Everyone remembers their first football match. Mine was a 1-1 draw between Tottenham and Leeds in May 1995. I was only six years old so I don’t recall the finer details, but I do remember this being a big deal because it was Jürgen Klinsmann’s last game for Spurs (although he would later return on-loan to save the club from relegation and force mouthy chairman Sir Alan Sugar to eat a large slice of humble pie). Klinsmann failed to mark the occasion with a goal, but some bloke called “Teddy” did net one. This was my first introduction to Edward Sheringham.
Sheringham was a star from the outset. In the inaugural Premier League season he claimed top scorer with 21 goals for Tottenham Hotspur and one for former club Nottingham Forest. But it was not just his finishing that made Teddy such a valuable asset. A wily and underrated forward, he was adept at holding up play, finding space and playing the killer pass.

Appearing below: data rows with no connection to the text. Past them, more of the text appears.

Relaxed structures: amorphous SiO2/HfO2 with an oxide layer of 50% B and 50% Ge

Each slab has the added oxide between SiO2 below and HfO2 above. Learned potentials melted, quenched and relaxed it. DFT then relaxed only its middle, for up to 12 steps.

A slab (B4Ge4Hf24O110Si24), relaxed in r2SCAN:
166
Lattice="10.5 0 0 0 10.5 0 0 0 29" pbc="T T F"
O 3.003 5.303 5.249
O 2.218 7.992 5.282
O 0.328 6.162 5.482
O 0.389 10.054 5.519
O 3.007 0.001 5.812
O 3.948 2.685 5.803
Si 1.937 6.441 5.787
O 8.006 0.011 5.94
O 5.602 4.932 6.029
O 9.13 8.247 6.008
Si 1.809 9.397 6.044
Si 4.059 4.326 6.095
O 8.254 5.712 6.247
Si 9.46 9.825 6.303
Si 9.542 6.713 6.36
Si 3.913 1.186 6.521
O 5.473 0.71 6.677
Si 6.841 5.403 7.026
Si 6.946 0.243 7.183
O 2.064 6.485 7.412
O 3.537 4.511 7.576
O 1.465 8.93 7.607
O 6.519 6.773 7.85
O 9.767 10.467 7.793
O 10.076 6.903 7.887
O 3.166 1.264 7.967
O 7.665 1.368 8.134
O 7.048 4.171 8.082
O 6.835 9.361 8.053
Si 1.074 7.456 8.247
Si 9.141 1.09 8.809
Si 6.793 7.977 8.909
O 10.055 2.446 9.045
Si 3.433 4.502 9.154
O 2.098 3.545 9.328
Si 3.184 0.942 9.598
Si 6.534 3.921 9.644
O 5.348 7.87 9.637
O 4.966 4.306 9.66
Si 0.566 3.436 9.84
O 1.405 7.649 9.798
O 3.183 5.88 9.903
O 4.042 10.097 9.853
O 0.054 4.96 9.994
O 7.967 7.871 9.953
O 8.974 0.349 10.221
O 1.751 0.747 10.388
O 3.866 2.129 10.476
O 6.411 2.49 10.469
O 7.494 4.741 10.672
Si 4.636 8.839 10.677
Si 2.43 6.922 10.828
O 0.541 2.846 11.339
O 9.927 7.157 11.319
O 3.447 8.024 11.442
Si 5.115 2.341 11.485
Si 0.064 5.704 11.451
Si 8.436 7.677 11.483
O 5.881 9.226 11.649
Si 8.966 0.093 11.8
Si 1.113 1.406 11.753
O 1.588 6.049 11.924
Si 7.951 5.022 12.229
O 8.613 9.08 12.225
O 10.42 0.493 12.368
O 7.668 0.819 12.438
O 5.135 0.999 12.374
O 9.57 4.876 12.412
O 7.582 6.619 12.367
Si 6.298 10.437 12.629
O 4.953 3.469 12.67
O 2.111 1.757 12.958
O 7.408 4.061 13.379
O 6.316 9.797 14.106
Ge 5.951 3.525 14.164
O 3.327 0.156 14.508
Ge 2.33 1.597 14.655
O 6.17 1.983 15.02
O 3.037 3.14 15.155
O 5.577 4.62 15.43
O 3.061 7.781 15.375
Ge 6.483 0.342 15.486
B 2.447 4.29 15.706
Ge 3.572 9.395 15.668
O 1.068 1.017 15.77
O 9.578 2.313 15.827
O 3.212 5.45 15.857
O 1.205 4.244 16.218
O 8.368 4.374 16.301
B 10.444 1.447 16.41
O 5.125 10.054 16.396
O 7.88 10.437 16.421
B 9.257 3.428 16.543
B 2.986 6.832 16.5
O 2.781 9.815 17.139
Hf 4.955 5.156 17.219
O 1.872 6.81 17.442
O 4.117 7.053 17.445
O 10.254 0.963 17.735
O 9.845 3.526 17.856
O 6.619 6.36 17.911
O 6.255 3.89 18.111
Hf 1.083 4.974 18.085
O 6.244 1.229 18.171
O 9.826 6.08 18.172
O 2.964 1.532 18.32
O 3.176 4.484 18.315
Hf 8.065 4.925 18.26
Hf 4.477 0.09 18.426
Hf 7.712 10.325 18.408
Hf 1.46 10.456 18.498
O 6.014 9.288 18.938
O 0.68 8.777 19.048
O 8.371 8.584 19.158
Hf 2.939 7.394 19.306
O 3.227 9.337 19.462
Hf 9.938 2.368 19.634
Hf 9.931 7.407 19.644
Hf 6.508 7.46 19.591
Hf 6.301 2.615 19.711
O 1.084 3.612 19.69
Hf 3.074 2.926 19.769
O 8.212 3.531 19.788
O 8.327 0.957 19.977
O 1.278 6.317 20.016
O 4.685 6.651 20.038
O 1.01 1.011 20.14
O 8.117 6.231 20.118
O 4.702 1.158 20.169
O 4.78 3.728 20.247
O 2.937 2.237 21.774
O 6.434 2.237 21.77
O 9.935 2.239 21.771
O 2.937 7.484 21.758
O 6.44 7.488 21.757
O 9.944 7.485 21.755
O 6.438 4.958 21.95
O 2.94 4.955 21.957
O 9.939 4.957 21.955
O 2.938 10.21 21.962
O 6.437 10.211 21.965
O 9.94 10.211 21.959
Hf 1.19 6.072 22.238
Hf 4.689 6.074 22.236
Hf 8.189 6.075 22.235
Hf 1.189 0.826 22.253
Hf 4.688 0.827 22.258
Hf 8.189 0.827 22.254
Hf 2.938 8.733 23.345
Hf 6.439 8.736 23.347
Hf 9.94 8.734 23.343
Hf 2.939 3.49 23.356
Hf 6.438 3.493 23.351
Hf 9.937 3.491 23.353
O 1.184 2.192 23.728
O 4.69 2.195 23.731
O 8.186 2.197 23.727
O 1.188 7.436 23.713
O 4.692 7.442 23.709
O 8.191 7.442 23.709
O 1.189 4.635 23.771
O 4.69 4.639 23.771
O 8.186 4.641 23.77
O 1.188 9.879 23.775
O 4.685 9.882 23.78
O 8.192 9.883 23.775

A slab (B4Ge4Hf24O110Si24), relaxed in r2SCAN:
166
Lattice="10.5 0 0 0 10.5 0 0 0 29" pbc="T T F"
O 5.545 3.432 5.42
O 0.218 3.483 5.415
O 7.656 1.917 5.489
O 2.867 2.865 5.454
O 0.972 0.906 5.552
O 0.403 8.743 5.609
O 8.999 10.304 5.608
O 10.279 6.094 5.726
O 8.203 4.44 5.825
Si 1.363 2.436 5.942
Si 7.058 3.302 6.037
O 2.228 7.192 6.138
Si 0.024 10.211 6.13
Si 9.795 4.607 6.176
Si 4.264 2.882 6.3
Si 0.621 7.326 6.349
O 6.435 10.212 6.349
Si 7.805 0.562 6.354
O 4.045 9.175 6.599
O 4.459 1.349 6.828
Si 3.308 7.849 7.147
Si 5.028 10.358 7.132
O 4.31 6.599 7.437
O 1.403 2.57 7.564
O 6.815 3.069 7.608
O 4.238 3.925 7.557
O 10.083 4.404 7.787
O 0.079 10.281 7.768
O 8.265 0.832 7.899
O 0.199 7.421 7.933
O 2.075 5.135 7.969
Si 3.682 5.298 8.191
Si 1.043 3.939 8.364
O 2.537 8.238 8.536
O 5.268 10.115 8.711
Si 9.358 0.05 8.82
Si 6.973 3.44 9.161
Si 1.125 7.83 9.214
O 8.717 9.152 9.28
O 6.824 5.026 9.5
O 8.452 3.096 9.683
O 3.967 5.603 9.75
O 5.826 2.6 9.935
O 0.645 3.442 9.879
O 9.894 1.019 9.991
O 0.751 9.107 10.155
O 1.173 6.596 10.303
Si 5.3 9.606 10.251
Si 9.818 2.6 10.361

Sheringham’s fine form earned him a starting place in the national team, back when England were a likeable and half-decent side – which is considerably more than can be said for today’s squad. As England’s number ten, he formed a strong partnership with Alan Shearer during Euro 96. The pair displayed their prowess most memorably by notching up two goals each in the famous 4-1 demolition of Holland.
Teddy had become a true Spurs legend over the years, but the fans’ adulation could not dispel his quiet but firm ambition. With Tottenham incapable of delivering the trophies he so desperately craved, Sheringham transferred to Manchester United in June 1997 for a fee of £3.5 million.
Drafted in to replace the suave Kung Fu master that was Eric Cantona, Sheringham endured a patchy first season in Manchester. A missed penalty on his debut against Spurs delighted many former fans, but Teddy did not take long to rediscover his form. By 1999 he had established himself as an integral member of United’s historic treble-winning team. At last Sheringham satisfied his hunger for silverware; proudly collecting Premier League and FA Cup winners’ medals – the latter secured by his opening goal in the final at Wembley.
But it was the Camp Nou that would witness Teddy’s finest hour. On literally the biggest of stages, Sheringham played a crucial role in United’s legendary comeback against Bayern Munich in the Champions League final. Having come on as a second-half substitute, he scored a dramatic last-minute equaliser and then provided the assist for Ole Gunnar Solskjaer’s injury-time winner. This was the moment when Sheringham transformed himself into a true cult hero.
Like the evergreen Ryan Giggs and Paul “never-learned-to-tackle” Scholes, Sheringham played some of his best football in his later years at Old Trafford. In the 2000-01 season, at the age of 35, he was named Player of the Year by both the Football Writers’ Association and the Professional Footballers’ Association.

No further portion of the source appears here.